Above all, he asserts, culture “must be a spiritual community which owes its unity to common beliefs and common ways of thought far more than any unanimity of physical type…Therefore from the beginning the social way of life which is culture has been deliberately ordered and directed in accordance with the higher laws of life which are religion.”

Kirk agrees. Arguing for the estimable 19th century political thinker, Edmund Burke, he insists that a good and humane society requires not just good laws, but religion, traditions of living, a rich heritage of customs, and a complex pattern of relationships of all kinds. It is these things, together in all their innumerable, constituent parts, that make us truly human.

Along these lines, Louis Bredvold, also echoing Burke, writes that “politics ought to be adjusted, not to bare human reason, but to human nature, of which reason is but a part, and…by no means the greatest part.” Civilization, in other words, reflects and accommodates our truest nature.

The revolutionaries, however, would invoke a kind of “inverted religion,” which uses “a central political power and strength to enforce conformity to its ‘rational creed.’ Through the destruction of ancient institutions and beliefs, the way must be cleared for Utopia.”

Ironically, the revolutionaries were actually “subverting true ‘social freedom,’ which is maintained by wise laws and well-constructed institutions; they were seeking what never can be found, perfect liberty – which means that the bonds of social community are dissolved, and men are left little human atoms, at war with one another.”

In short, the French Revolution sought to “uproot the delicate growth that is human society,” the only way of being that makes life intelligible and meaningful.

Generally speaking, both today’s strict libertarian/capitalist thinking and socialist idealism are based on a secular fiction.

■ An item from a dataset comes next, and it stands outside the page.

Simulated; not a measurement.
{"formula": "Cs2MnCl4", "space_group": "P2_1/m", "property": "band gap", "method": {"name": "HSE06, without phonons or spin–orbit coupling", "program": "dft"}, "notes": ["Excitations within a partly filled d shell can absorb light far below this gap.", "The remaining notes are on the crystal's structure and ground state.", "r²SCAN+U+rVV10 can choose the wrong magnetic order, or give one to a crystal that really has none."], "caution": "The crystal's structure or ground state is in some doubt; see the notes after the results.", "values": {"band_gap_eV": 5.35, "gap_type": "direct", "valence_top_at": "Γ", "conduction_bottom_at": "Γ", "least_direct_gap_eV": 5.35, "sizes_of_the_largest_moments_within_atomic_spheres_μB": {"Mn": 4.3}}, "measured": ["Measured on Cs2MnCl4 (α (low-temperature, K2NiF4 type), I4/mmm): ordered moment 4.9 μB (for Mn, 4.2 K, neutron diffraction)."], "structure": {"cell": {"a": 6.923, "b": 7.254, "c": 9.939, "beta": 111.24}, "sites": [["Cs", "2e", 0.1453, 0.25, 0.3963], ["Cs", "2e", 0.3098, 0.25, 0.9753], ["Mn", "2e", 0.6737, 0.25, 0.7654], ["Cl", "2e", 0.84, 0.25, 0.0237], ["Cl", "2e", 0.9163, 0.25, 0.6517], ["Cl", "4f", 0.5457, 0.4924, 0.2941]], "relaxed_in": "r²SCAN+U+rVV10 (U = 1.7 eV on Mn)", "starting_structure": "a calculated one from the Alexandria database"}, "ground_state": {"method": "r²SCAN+U+rVV10", "program": "dft", "energy_above_hull_meV_per_atom": 39, "band_gap_eV": 4.6, "magnetic_order": "antiferromagnetic", "kind_of_order_is_decided_in_this_method": false}, "notes_on_the_results": {"notes": ["The remaining notes are on the crystal's structure and ground state.", "The crystal lies 39 meV per atom above another structure of this formula, one from the Materials Project in space group I4/mmm.", "The magnetic order is undecided, since the lowest states are too close to rank with confidence.", "The gap depends on the order: in r²SCAN+U+rVV10 and on the same k-points, another state, with a net moment of 5.0 μB per formula unit, has a gap that is 0.16 eV narrower."], "on_the_method": {"known_error": "We have no test on such salts of divalent manganese, and in our tests on ten ionic halides without moments, to which it gave 4 to 6 eV, HSE06 was 1.1 to 2.6 eV narrower than the measured band gap."}}, "run_times": {"this_property": ["HSE06 single point with band energies (14 atoms, 12 k-points, bands at 6 k-points, spin-polarised): 53 s on 16 vCPUs (Intel Xeon)."]}}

For the former, the goal is to find security by means of unfettered economic activity, at the expense of community. For the latter, the goal is to achieve human community and equality, but with the loss of personal liberty. Both, it must be noted, leave God out, deferring to human rather than godly means.

The problem for the founders of capitalism in the 17th and 18th centuries was that they assumed the moral and spiritual heritage of Judaism and Christianity would continue forever.

They thought its values of honesty, fidelity, diligence, reticence, delayed gratification, and self-control were unassailable. But after decades of self-expression, self-indulgence, instant gratification, and demands for the impossible, such traditional norms can no longer be assumed.

What’s left is something Michael Novak called the “empty shrine” at the center of our pluralistic democracy. The chimes of church bells, as it were, have grown ever faint.

Because secular capitalism has proved inadequate in filling this empty shrine, socialism comes along promising both moral and economic perfection. To a nation starving for community and stability, its lure is intoxicating.

But without God, and the civilizational traditions born of God, we end up with two polar opposites: the mindless, radical, individualistic pursuit of money – and the soulless, enervating conformity of socialism.

An unavoidable fact of life, one most reviled, is that human existence involves acceding to authority. That authority can come from either God or human beings.

The very first task of the Christian is to learn to fear God, and to accept human nature as fraught with sin and limitation. It is out of this basic recognition that humility and obedience to God’s righteous authority emerges.

Short of this, we rely solely on naked, abstract human powers, artificially torn from their natural habitat, from that which, ironically, makes us most human and most humane: i.e. a civilization formed in and through divine revelation, passed down by custom and tradition, itself reflecting countless generations of lived experience that faithfully accords with the unchanging, intractable contours of creation and human nature.